Corporate Insight analyzed the mobile applications available to participants on iPhones, iPads and Android devices for its Retirement Plan Monitor Report. The iPhone app was the most common mobile resource; all but two firms assessed feature iPhone apps. Fifty-four percent offer Android-ready apps, while only two of the firms assessed feature apps optimized for the iPad.   

While some offered in-depth educational resources and others featured tools, the majority of firms listed a number of general account-related statistics. Every firm considered for the report lists a balance, and firms also prevalently listed the investments held within the account (77%). Additionally, 69% of firms listed a rate of return figure and a transaction history consisting of contributions made and loans and/or withdrawals taken. Only half the firms list contribution information (percentage of gross pay, amount at last pay period, etc.), and only 46% of firms list the vested balance.  

While the primary goal of apps is to inform, they also seek to educate, Corporate Insight said.
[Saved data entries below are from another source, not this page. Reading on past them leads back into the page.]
Relaxed crystal structures

GeClF3 (Cmc21), relaxed in r2SCAN+D4:
{"group": "Cmc2_1", "cell": {"a": 6.706, "b": 6.237, "c": 9.123}, "sites": [["Ge", "4a", 0, 0.0406, 0], ["Cl", "4a", 0, 0.3005, 0.142], ["F", "4a", 0, 0.1969, 0.5914], ["F", "8b", 0.2035, 0.0399, 0.8889]]}

GeF4 (I-43m), relaxed in r2SCAN+D4:
{"group": "I-43m", "cell": {"a": 5.322}, "sites": [["Ge", "2a", 0, 0, 0], ["F", "8c", 0.1834, 0.1834, 0.1834]]}

GeF4 (I-43m), relaxed in rev-vdW-DF2:
{"group": "I-43m", "cell": {"a": 5.501}, "sites": [["Ge", "2a", 0, 0, 0], ["F", "8c", 0.1795, 0.1795, 0.1795]]}

GeF2 (P212121), relaxed in r2SCAN+D4:
{"group": "P2_12_12_1", "cell": {"a": 4.499, "b": 5.152, "c": 8.098}, "sites": [["Ge", "4a", 0.2567, 0.0005, 0.1298], ["F", "4a", 0.5354, 0.0809, 0.9749], ["F", "4a", 0.4367, 0.2324, 0.2836]]}

GeCl2F2 (P-43m), relaxed in r2SCAN+D4:
{"group": "P-43m", "cell": {"a": 6.417}, "sites": [["Ge", "1a", 0, 0, 0], ["Ge", "1b", 0.5, 0.5, 0.5], ["F", "4e", 0.1521, 0.1521, 0.1521], ["Cl", "4e", 0.6899, 0.6899, 0.6899]]}

Ge2ClF7 (R3m), relaxed in r2SCAN+D4:
{"group": "R3m", "cell": {"a": 7.77, "c": 10.465}, "sites": [["Ge", "3a", 0, 0, 0], ["F", "3a", 0, 0, 0.1611], ["Ge", "3a", 0, 0, 0.4761], ["Cl", "3a", 0, 0, 0.6738], ["F", "9b", 0.8832, 0.1168, 0.9402], ["F", "9b", 0.8828, 0.1172, 0.415]]}

Ge2ClF7 (Cm), relaxed in r2SCAN+D4:
{"group": "Cm", "cell": {"a": 7.125, "b": 6.978, "c": 7.023, "beta": 94.06}, "sites": [["Ge", "2a", 0, 0, 0], ["Ge", "2a", 0.49, 0, 0.5663], ["Cl", "2a", 0.7312, 0, 0.4174], ["F", "2a", 0.1884, 0, 0.8677], ["F", "2a", 0.2905, 0, 0.4183], ["F", "2a", 0.7884, 0, 0.8744], ["F", "4b", 0.0082, 0.198, 0.1394], ["F", "4b", 0.4774, 0.1987, 0.705]]}

GeCF8 (F-43m), relaxed in r2SCAN+D4:
{"group": "F-43m", "cell": {"a": 10.758}, "sites": [["Ge", "4a", 0, 0, 0], ["Ge", "4c", 0.25, 0.25, 0.25], ["C", "4b", 0.5, 0.5, 0.5], ["C", "4d", 0.75, 0.75, 0.75], ["F", "16e", 0.0906, 0.0906, 0.0906], ["F", "16e", 0.3406, 0.3406, 0.3406], ["F", "16e", 0.5711, 0.5711, 0.5711], ["F", "16e", 0.8211, 0.8211, 0.8211]]}

GeSiF8 (P-43m), relaxed in rev-vdW-DF2:
{"group": "P-43m", "cell": {"a": 5.478}, "sites": [["Ge", "1a", 0, 0, 0], ["Si", "1b", 0.5, 0.5, 0.5], ["F", "4e", 0.1801, 0.1801, 0.1801], ["F", "4e", 0.6664, 0.6664, 0.6664]]}

GeCl4 (P21/c), relaxed in r2SCAN+D4:
{"group": "P2_1/c", "cell": {"a": 9.624, "b": 6.417, "c": 9.706, "beta": 102.52}, "sites": [["Ge", "4e", 0.2517, 0.0756, 0.1372], ["Cl", "4e", 0.4295, 0.0719, 0.3093], ["Cl", "4e", 0.3043, 0.9203, 0.9632], ["Cl", "4e", 0.0792, 0.9202, 0.196], ["Cl", "4e", 0.192, 0.3868, 0.0813]]}

GeSiF8 (P-421m), relaxed in r2SCAN+D4:
{"group": "P-42_1m", "cell": {"a": 5.312, "c": 10.626}, "sites": [["Ge", "2c", 0, 0.5, 0.125], ["Si", "2c", 0, 0.5, 0.6236], ["F", "4e", 0.1828, 0.6828, 0.2174], ["F", "4e", 0.3151, 0.8151, 0.9658], ["F", "4e", 0.1702, 0.6702, 0.7082], ["F", "4e", 0.3308, 0.8308, 0.4616]]}

GeSiF8 (I41/a), relaxed in r2SCAN+D4:
{"group": "I4_1/a", "origin": 2, "cell": {"a": 8.008, "c": 8.571}, "sites": [["Ge", "4a", 0, 0.25, 0.125], ["Si", "4b", 0, 0.25, 0.625], ["F", "16f", 0.1119, 0.1374, 0.7308], ["F", "16f", 0.1208, 0.3718, 0.01]]}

While less prevalent, firms provide access to resources for participants interested in acquiring retirement-related knowledge. Forty-three percent of the apps reviewed feature retirement-related projections, while 28% feature educational articles. A number of firms go a step farther, providing access to more in-depth resources and market-related news.   

Ten of the 13 firms assessed provide access to customer service-related phone numbers in the respective customer service section. Additionally, nine of the firms allow participants to initiate phone calls with the click of a button.  
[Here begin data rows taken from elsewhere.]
Relaxed structures: AuCoF6

Sheets with different numbers of (010) layers were taken from layered AuCoF6, stacked as in the bulk. Indices refer to the conventional cell of the ordered crystal (P-1). Each sheet stands free in vacuum, and its atoms and in-plane lattice relaxed.

AuCoF6 (P-1), spin-polarized, relaxed in rVV10:
{"group": "P-1", "cell": {"a": 4.948, "b": 5.021, "c": 5.445, "alpha": 64.75, "beta": 89.37, "gamma": 65.8}, "sites": [["Au", "1f", 0.5, 0, 0.5], ["Co", "1a", 0, 0, 0], ["F", "2i", 0.0171, 0.6049, 0.2048], ["F", "2i", 0.2555, 0.8215, 0.7526], ["F", "2i", 0.3949, 0.8481, 0.2489]]}

A sheet of AuCoF6 (P-1), 1 layer, spin-polarized, relaxed in r2SCAN+rVV10:
8
Lattice="4.572 0.2377 0 0.2091 5.4861 0 0 0 16.209" pbc="T T F"
F 3.574 0.407 6.687
F 1.508 4.269 7.109
F 0.977 1.69 7.485
Co 0 0 8.105
Au 2.391 2.862 8.105
F 3.804 4.034 8.724
F 3.274 1.454 9.1
F 1.207 5.317 9.522

A sheet of AuCoF6 (P-1), 1 layer, spin-polarized, relaxed in rVV10:
8
Lattice="4.7167 0.1891 0 0.1522 5.5852 0 0 0 16.209" pbc="T T F"
F 3.76 0.278 6.627
F 1.544 4.375 7.153
F 0.98 1.719 7.439
Co 0 0 8.105
Au 2.434 2.887 8.105
F 3.889 4.056 8.77
F 3.325 1.399 9.056
F 1.109 5.496 9.582

A sheet of AuCoF6 (P-1), 2 layers, spin-polarized, relaxed in r2SCAN+rVV10:
16
Lattice="4.8476 0.0024 0 -0.0561 5.3374 0 0 0 20.2689" pbc="T T F"
F 3.995 5.088 6.553
F 0.817 1.696 7.406
F 1.511 4.304 7.509
Au 2.337 2.665 8.133
Co 4.731 5.33 8.107
F 3.168 1.026 8.751
F 3.865 3.635 8.841
F 0.653 0.267 9.693
F 1.305 2.992 10.576
F 2.885 4.963 11.428
F 3.638 2.235 11.518
Au 4.469 0.596 12.136
Co 2.019 3.269 12.162
F 0.391 4.292 12.76
F 1.141 1.563 12.862
F 2.755 3.511 13.716

A sheet of AuCoF6 (P-1), 2 layers, spin-polarized, relaxed in rVV10:
16
Lattice="4.937 0.0081 0 -0.051 5.4498 0 0 0 20.2689" pbc="T T F"
F 4.118 5.215 6.495
F 0.849 1.741 7.368
F 1.571 4.413 7.467
Au 2.407 2.731 8.103
Co 4.85 5.455 8.076
F 3.25 1.048 8.727
F 3.975 3.723 8.815
F 0.68 0.268 9.684
F 1.318 3.061 10.585
F 3.685 2.29 11.542
F 2.91 5.065 11.454
Au 4.528 0.607 12.166
Co 2.035 3.333 12.193
F 0.376 4.367 12.802
F 1.149 1.588 12.901
F 2.767 3.573 13.774

A sheet of AuCoF6 (P-1), 3 layers, spin-polarized, relaxed in r2SCAN+rVV10:
24
Lattice="4.8488 0.0003 0 -0.0584 5.3381 0 0 0 24.3288" pbc="T T F"
F 3.971 5.089 6.57
F 0.797 1.699 7.418
F 1.486 4.306 7.523
Au 2.315 2.67 8.147
Co 4.708 5.334 8.123
F 3.149 1.034 8.768
F 3.838 3.642 8.86
F 0.636 0.269 9.706
F 1.246 2.984 10.582
F 2.827 4.95 11.452
F 3.581 2.238 11.554
Au 4.411 0.59 12.164
Co 1.958 3.259 12.164
F 0.334 4.28 12.775
F 1.089 1.567 12.876
F 2.669 3.533 13.746
F 3.338 0.91 14.623
F 0.077 2.875 15.469
F 0.824 0.145 15.561
Co 4.056 1.183 16.206
Au 1.6 3.848 16.182
F 2.429 2.211 16.806
F 3.118 4.818 16.911
F 4.793 1.428 17.758

A sheet of AuCoF6 (P-1), 3 layers, spin-polarized, relaxed in rVV10:
24
Lattice="4.9383 0.0047 0 -0.0546 5.4477 0 0 0 24.3288" pbc="T T F"
F 4.098 5.2 6.489
F 0.834 1.732 7.355
F 1.551 4.403 7.459
Au 2.39 2.722 8.093
Co 4.831 5.444 8.069
F 3.236 1.041 8.72
F 3.954 3.714 8.812
F 0.667 0.265 9.676
F 1.28 3.052 10.559
F 2.872 5.059 11.446
F 3.652 2.298 11.546
Au 4.493 0.606 12.164
Co 1.997 3.327 12.164
F 0.341 4.357 12.783
F 1.122 1.596 12.883
F 2.713 3.603 13.769
F 3.381 0.942 14.653
F 0.04 2.94 15.517
F 0.813 0.166 15.609
Au 1.603 3.932 16.235
Co 4.101 1.215 16.259
F 2.443 2.252 16.869
F 3.16 4.922 16.973
F 4.834 1.459 17.84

Some of the more creative resources Corporate Insight found include podcasts, quizzes and tools. Maresca said it is good to offer participants additional resources. He noted that quizzes allow participants to interact with firms and engage participants more with how they are doing in relation to the topic of the quiz. All the quizzes used gave answers with some substance to it regarding a participant’s retirement, so the participant knows more after taking a quiz.